Nedbank and US-based OM Asset Management are already publicly traded, and the managed separation "may involve equity market activity" for Old Mutual Wealth and Old Mutual Emerging Markets as well, the firm said.
The group said each of the main businesses has benefited from significant investment and has "strong growth prospects in sizeable markets", but there are "limited tangible synergies" between the four.
Bruce Hemphill, group chief executive, commented: "The strategy we have announced today sets out a bold new course to unlock value currently trapped within the group structure.
"Our new strategy will allow each business to have simpler access to capital markets to fund its growth more easily and be valued more appropriately, with more straight forward regulatory arrangements.
"We are announcing today a strategy that will allow us to release the potential within the group for the benefit of all its stakeholders for many years to come."
We have solid foundations in place to support the next stage of our journey. Our aim is to be a changemaker, creating prosperity for today's generation and those of tomorrow.
'Exciting future'
Paul Feeney (pictured), chief executive of Old Mutual Wealth, added: "Old Mutual's announcement today is a great endorsement of our successful business strategy. We have a very exciting future ahead of us.
"Beating the objectives we set three years ago, our company has delivered outstanding results for 2015 despite being faced with some of the most difficult global stock markets I have ever seen.
"By outperforming many of our peers in the industry in 2015, we have kept the promises we made in 2012 to create a new force in wealth management.
"We have solid foundations in place to support the next stage of our journey. Our aim is to be a changemaker, creating prosperity for today's generation and those of tomorrow.
"Our vertically integrated business strategy is now delivering results for our customers and shareholders. It is this strategy which truly differentiates us from our industry peers."
Strong annual results
In its annual results today, the group as a whole reported an 86% increase in net client cash flow (NCCF) for the year, up to £6.9bn from £3.7bn in 2014. Old Mutual Global Investors (OMGI) saw this figure increase by 40% to £3.5bn.
Pre-tax profit for Old Mutual Wealth as a whole increased by 35% to £307m during the year, from £227m in 2014.
At OMGI, profits more than doubled from £33m to £71m, while funds under management in the UK asset management division increased by 18% to stand at £24.7bn.
The firm said it has seen strong flows through the UK platform, from Intrinsic advisers through the Old Mutual Cirilium portfolios range, as well as into popular funds such as the Old Mutual Global Equity Absolute Return and Richard Buxton's UK Alpha fund.
It noted WealthSelect also continued to attract good levels of net new investments over 2015, taking overall FUM in this area to £1.7bn.
Meanwhile, its UK platform had NCCF of £2.7bn for the year; up 35% on the previous 12 months.
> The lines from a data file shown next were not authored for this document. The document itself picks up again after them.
Relaxed surfaces of PdO (P42/mmc)

Miller indices refer to the conventional cell with roughly a = 3.0 Å, c = 5.3 Å. A slab's termination, or an adsorbate's site, needn't be the most stable one. Unless it was free, the lattice is the bulk crystal's, which may come from another functional.

A (101) slab (12 O and 12 Pd atoms), relaxed in r2SCAN:
24
Lattice="3.0538 0 0 0 6.1728 0 0 0 28.8765" pbc="T T F"
O 0 3.471 7.192
Pd 0 1.626 7.793
Pd 1.527 4.602 7.854
O 0 5.83 8.443
O 0 1.982 9.837
Pd 0 0.06 10.442
Pd 1.527 3.151 10.475
O 0 4.318 11.123
O 0 0.471 12.445
Pd 1.527 1.635 13.113
Pd 0 4.727 13.111
O 0 2.804 13.776
O 0 5.139 15.1
Pd 1.527 0.136 15.763
Pd 0 3.216 15.766
O 0 1.3 16.432
O 0 3.625 17.753
Pd 0 1.71 18.434
Pd 1.527 4.792 18.401
O 0 5.961 19.039
O 0 2.114 20.433
Pd 1.527 3.341 21.023
Pd 0 0.144 21.083
O 0 4.472 21.684

A (100) slab (20 O and 20 Pd atoms), relaxed in r2SCAN:
40
Lattice="3.0538 0 0 0 10.7291 0 0 0 29.5489" pbc="T T F"
O 0 4.059 7.233
O 0 6.67 7.233
Pd 1.527 5.365 7.324
Pd 0 2.724 8.623
Pd 0 8.005 8.623
Pd 1.527 0 10.182
O 0 1.339 10.163
O 0 9.39 10.163
O 0 4.037 10.259
Pd 1.527 5.365 10.266
O 0 6.692 10.259
Pd 0 2.665 11.718
Pd 0 8.064 11.718
O 0 4.019 13.249
O 0 6.71 13.249
Pd 1.527 0 13.251
O 0 1.335 13.25
Pd 1.527 5.365 13.254
O 0 9.394 13.25
Pd 0 2.682 14.774
Pd 0 8.047 14.774
Pd 1.527 0 16.295
O 0 1.346 16.299
O 0 4.029 16.298
Pd 1.527 5.365 16.298
O 0 6.7 16.298
O 0 9.383 16.299
Pd 0 2.7 17.831
Pd 0 8.029 17.831
Pd 1.527 0 19.282
O 0 1.328 19.29
O 0 9.401 19.29
O 0 4.025 19.386
Pd 1.527 5.365 19.367
O 0 6.704 19.386
Pd 0 2.64 20.926
Pd 0 8.089 20.926
Pd 1.527 0 22.225
O 0 1.306 22.316
O 0 9.424 22.316

A (201) slab (28 O and 28 Pd atoms), relaxed in r2SCAN:
56
Lattice="3.0538 0 0 0 22.3104 0 0 0 24.5599" pbc="T T F"
Pd 0 1.939 7.132
O 0 8.979 7.537
O 0 20.026 7.641
Pd 1.527 10.212 7.987
Pd 1.527 21.263 8.047
O 0 11.476 8.243
O 0 0.259 8.36
Pd 0 7.335 8.535
Pd 0 18.412 8.711
O 0 2.989 8.994
O 0 14.23 8.975
Pd 1.527 4.276 9.354
Pd 1.527 15.42 9.475
O 0 5.587 9.653
O 0 16.719 9.846
Pd 0 12.504 9.917
Pd 0 1.283 10.11
O 0 8.18 10.443
O 0 19.318 10.604
Pd 1.527 9.481 10.773
Pd 1.527 20.611 10.938
O 0 10.787 11.073
O 0 21.914 11.256
Pd 0 6.462 11.49
Pd 0 17.598 11.677
O 0 13.39 11.801
O 0 2.2 11.934
Pd 1.527 3.488 12.28
Pd 1.527 14.643 12.28
O 0 4.775 12.626
O 0 15.896 12.759
Pd 0 11.687 12.883
Pd 0 0.513 13.07
O 0 7.371 13.303
O 0 18.499 13.487
Pd 1.527 8.675 13.622
Pd 1.527 19.804 13.787
O 0 9.967 13.956
O 0 21.106 14.117
Pd 0 5.692 14.45
Pd 0 16.782 14.643
O 0 12.567 14.714
O 0 1.389 14.907
Pd 1.527 13.865 15.085
Pd 1.527 2.699 15.205
O 0 3.986 15.566
O 0 15.056 15.585
Pd 0 10.873 15.849
Pd 0 21.951 16.025
O 0 6.717 16.2
O 0 17.809 16.317
Pd 1.527 8.022 16.513
Pd 1.527 19.073 16.573
O 0 9.26 16.919
O 0 20.307 17.023
Pd 0 5.036 17.428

This was driven primarily by net pension sales, up 52%, following a boost from the introduction of pensions freedoms. Pre-tax profits for this part of the business rose by 74% over the year, from £19m to £33m.
Sales onto the platform via Intrinsic advisers now account for 25% of all platform NCCF for the year. Total platform net flows into OMGI were £1.1bn, up from £0.9bn in 2014.
Our vertically integrated business strategy is now delivering results for our customers and shareholders. It is this strategy which truly differentiates us from our industry peers.
Long-term investment
Meanwhile, the group reaffirmed its commitment to long-term investment in the UK platform market and an upgrade of its existing offering, adding it will need to conduct "extensive testing and utilise a phased deployment for our roll-out".
"As a result, the expected delivery date has moved from the end of 2016 to H2 2018 for the main part of the Wealth implementation and to 2019 for the Heritage book," according to the group.
Old Mutual Wealth said it has spent £177m to date on the project, with £97m in 2015. It now sees the programme spend to completion of an additional c.£250m. In total over the six-year period, it estimates the current plan will cost around £425m-£450m.
Old Mutual, which was founded in South Africa, has struggled with issues such as tough UK regulation, a weaker rand in South Africa and a complex business structure.
Old Mutual Wealth senior executive duo to exit
The news the company may be planning a breakup of its separate divisions as a result of its strategic review emerged earlier this week.